Date:2008-04-15liaoyan  Text Size:

NOMURA Holdings Inc, Japan's largest securities firm, plans to raise as much as 50 billion yen (US$495 million) to invest in private equity funds focused on the Asia-Pacific region.

Nomura's private equity advisory unit is meeting with 20 funds in China, 20 in India, 20 in Australia and New Zealand and 30 in Japan, said Junichi Ebata, president of Private Equity Funds Research and Investments Co. Nomura owns 65 percent of the unit, known as PEFRI, which was set up in October 2007.

"Investor demand for private equity investments is increasing rapidly," Ebata, 54, has said in an interview with Bloomberg News. "The US subprime crisis has created uncertainty over traditional assets, and investors are looking for alternatives."

Buyouts announced in Asia this year have jumped 60 percent to about US$16 billion from the same period in 2007, according to data compiled by Bloomberg News. The subprime mortgage meltdown has sent investors fleeing from public markets, creating an opportunity for private equity funds to raise capital, Ebata said.

Juicy business

"It's a juicy business for Nomura," said Yasuo Sugeno, an analyst in the corporate financial strategic department at Daiwa Institute of Research Ltd in Tokyo. "The business will bring commissions and also investment-banking mandates such as advising and underwriting initial public offerings."

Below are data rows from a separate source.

BaAuSF in Cmme, Ba-site Eu, in the growth that favours it most | ML-r2SCAN with HSE06 band edges (remark: further charges may be stable) | formation energy with Fermi level in mid gap: 0.19 eV
NaLi2Sc2GaSe6 in P21, Se vacancy, in the growth that favours it most | ML-r2SCAN+rVV10 with HSE06 band edges (remark: further charges may be stable) | formation energy with Fermi level in mid gap: 1.86 eV
copper manganese tin sulfide in Pmn2_1, Mn vacancy, in the growth that favours it most | ML-r2SCAN with HSE06 band edges (remark: further charges may be stable) | formation energy with Fermi level in mid gap: 1.10 eV
MgZnTe2 in P-4m2, Mg-site Li, in the growth that favours it most | ML-r2SCAN+rVV10 with HSE06 band edges (remark: further charges may be stable) | formation energy with Fermi level in mid gap: 0.02 eV
scheelite-type SrZnF4, Sr-site Lu, in the growth that favours it most | ML-r2SCAN with HSE06 band edges (remark: further charges may be stable) | formation energy with Fermi level in mid gap: -0.74 eV
Ti3GeO8 in C222, Sm on Ti's site, in the growth that favours it most | ML-r2SCAN with HSE06 band edges (remark: further charges may be stable) | formation energy with Fermi level in mid gap: 3.17 eV
Ga3AlP4 in I-42m, Cu on Ga's site | an ML model of the study of a defect (r2SCAN, against HSE06's band edges) (remark: further charges may be stable) | defect's formation energy in mid-gap, under the growth that favours it: 1.03 eV
Cd2SnSiAs4 in I-4, Sn-site Al, in the growth that favours it most | ML-r2SCAN with HSE06 band edges (remark: further charges may be stable) | formation energy with Fermi level in mid gap: 0.22 eV
zinc oxysulphate in P2_1/m, O-site N, in the growth that favours it most | ML-r2SCAN with HSE06 band edges (remark: further charges may be stable) | formation energy with Fermi level in mid gap: 2.97 eV
Te3SeO8 in P-1, O-site S, in the growth that favours it most | ML-r2SCAN+rVV10 with HSE06 band edges (remark: further charges may be stable) | formation energy with Fermi level in mid gap: 3.44 eV
Sr3Ga2As4 in C2/c, Sr vacancy, in the growth that favours it most | ML-r2SCAN+rVV10 with HSE06 band edges (remark: further charges may be stable) | formation energy with Fermi level in mid gap: 0.56 eV
Cd3MgTe4 in I-42m, Mg-site Ni, in the growth that favours it most | ML-r2SCAN+rVV10 with HSE06 band edges (remark: further charges may be stable) | formation energy with Fermi level in mid gap: 0.80 eV
Ba2LaGaTe3Se2 in P1, La vacancy, in the growth that favours it most | ML-r2SCAN+rVV10 with HSE06 band edges (remark: further charges may be stable) | formation energy with Fermi level in mid gap: 1.67 eV
Hg3Se2S in Cc, S vacancy, in the growth that favours it most | ML-r2SCAN+rVV10 with HSE06 band edges (remark: further charges may be stable) | formation energy with Fermi level in mid gap: 0.25 eV
Ca2CuNbO6 in P2_1/c, Cu vacancy, in the growth that favours it most | ML-r2SCAN with HSE06 band edges (remark: further charges may be stable) | formation energy with Fermi level in mid gap: 3.61 eV
dimagnesium germanide in Fm-3m, Mg-site Au, in the growth that favours it most | ML-r2SCAN with HSE06 band edges (remark: further charges may be stable) | formation energy with Fermi level in mid gap: 1.22 eV
La4Bi2O9 in P1, Bi-site Pb | an ML model of the study of a defect (r2SCAN, against HSE06's band edges) (remark: further charges may be stable) | defect's formation energy in mid-gap, under the growth that favours it: -0.11 eV
CaAgSbTe3 in P2_1/m, Ca-site Li, in the growth that favours it most | ML-r2SCAN+rVV10 with HSE06 band edges (remark: further charges may be stable) | formation energy with Fermi level in mid gap: -0.27 eV
Y2ZnS4 in Pnma, Y-site Zr, in the growth that favours it most | ML-r2SCAN with HSE06 band edges (remark: further charges may be stable) | formation energy with Fermi level in mid gap: -0.10 eV
TbSO4F in C2/m, S on Tb's site, in the growth that favours it most | ML-r2SCAN with HSE06 band edges (remark: further charges may be stable) | formation energy with Fermi level in mid gap: 2.74 eV
Hg4BeSe5 in I-4, interstitial H | an ML model of the study of a defect (r2SCAN+rVV10, against HSE06's band edges) (remark: further charges may be stable) | defect's formation energy in mid-gap, under the growth that favours it: 0.88 eV
Ba2OTe in P4/nmm, Te-site Sb, in the growth that favours it most | ML-r2SCAN+rVV10 with HSE06 band edges (remark: further charges may be stable) | formation energy with Fermi level in mid gap: 0.69 eV
CaZnSn2As4 in I-4, Sn-site Ti | an ML model of the study of a defect (r2SCAN+rVV10, against HSE06's band edges) (remark: further charges may be stable) | defect's formation energy in mid-gap, under the growth that favours it: 1.15 eV
Ba3ScBi3 in Cmce, Sc-site Sb | an ML model of the study of a defect (r2SCAN+rVV10, against HSE06's band edges) (remark: further charges may be stable) | defect's formation energy in mid-gap, under the growth that favours it: 1.56 eV
Pb2Ge3O8 in C2/m, H interstitial, in the growth that favours it most | ML-r2SCAN+rVV10 with HSE06 band edges (remark: further charges may be stable) | formation energy with Fermi level in mid gap: 0.77 eV
Ga4As3P in P-43m, O on As's site, in the growth that favours it most | ML-r2SCAN with HSE06 band edges (remark: further charges may be stable) | formation energy with Fermi level in mid gap: 2.39 eV
Mg6GeO8 in Fm-3m, O-site Cl, in the growth that favours it most | ML-r2SCAN with HSE06 band edges (remark: further charges may be stable) | formation energy with Fermi level in mid gap: 1.75 eV
monoclinic bismuth scandium oxide, O-site F, in the growth that favours it most | ML-r2SCAN with HSE06 band edges (remark: further charges may be stable) | formation energy with Fermi level in mid gap: -0.12 eV
Sr2Al2O5 in Ima2, Al-site Sb | an ML model of the study of a defect (r2SCAN, against HSE06's band edges) (remark: further charges may be stable) | defect's formation energy in mid-gap, under the growth that favours it: 0.73 eV
PbTi3O7 in P2_1/m, O-site Zn, in the growth that favours it most | ML-r2SCAN with HSE06 band edges (remark: further charges may be stable) | formation energy with Fermi level in mid gap: 1.38 eV
NdMoO4Br in P-1, Nd-site Zr, in the growth that favours it most | ML-r2SCAN with HSE06 band edges (remark: further charges may be stable) | formation energy with Fermi level in mid gap: 1.38 eV
SrLaMgTaO6 in Pc, F on O's site, in the growth that favours it most | ML-r2SCAN with HSE06 band edges (remark: further charges may be stable) | formation energy with Fermi level in mid gap: -0.66 eV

The fund will charge investors a management fee of 1.25 percent, and it won't charge a performance commission, Ebata said.

Nomura's shares fell 4.9 percent to 1,483 yen in Tokyo yesterday compared with a 2.53-percent slide for the benchmark Topix index.

Nomura's PEFRI unit will make selections for the 30 billion yen to 50 billion yen fund of funds by June and will start operating it in October, Ebata said.

Nomura's new Chief Executive Officer Kenichi Watanabe, 55, said last month he aims to expand in Europe and Asia and will "take risks" to compete with Wall Street banks even after his firm lost US$1.5 billion on United States subprime-linked investments.

Nomura, Norinchukin Bank Ltd and Development Bank of Japan formed PEFRI to advise professional investors on private equity investments.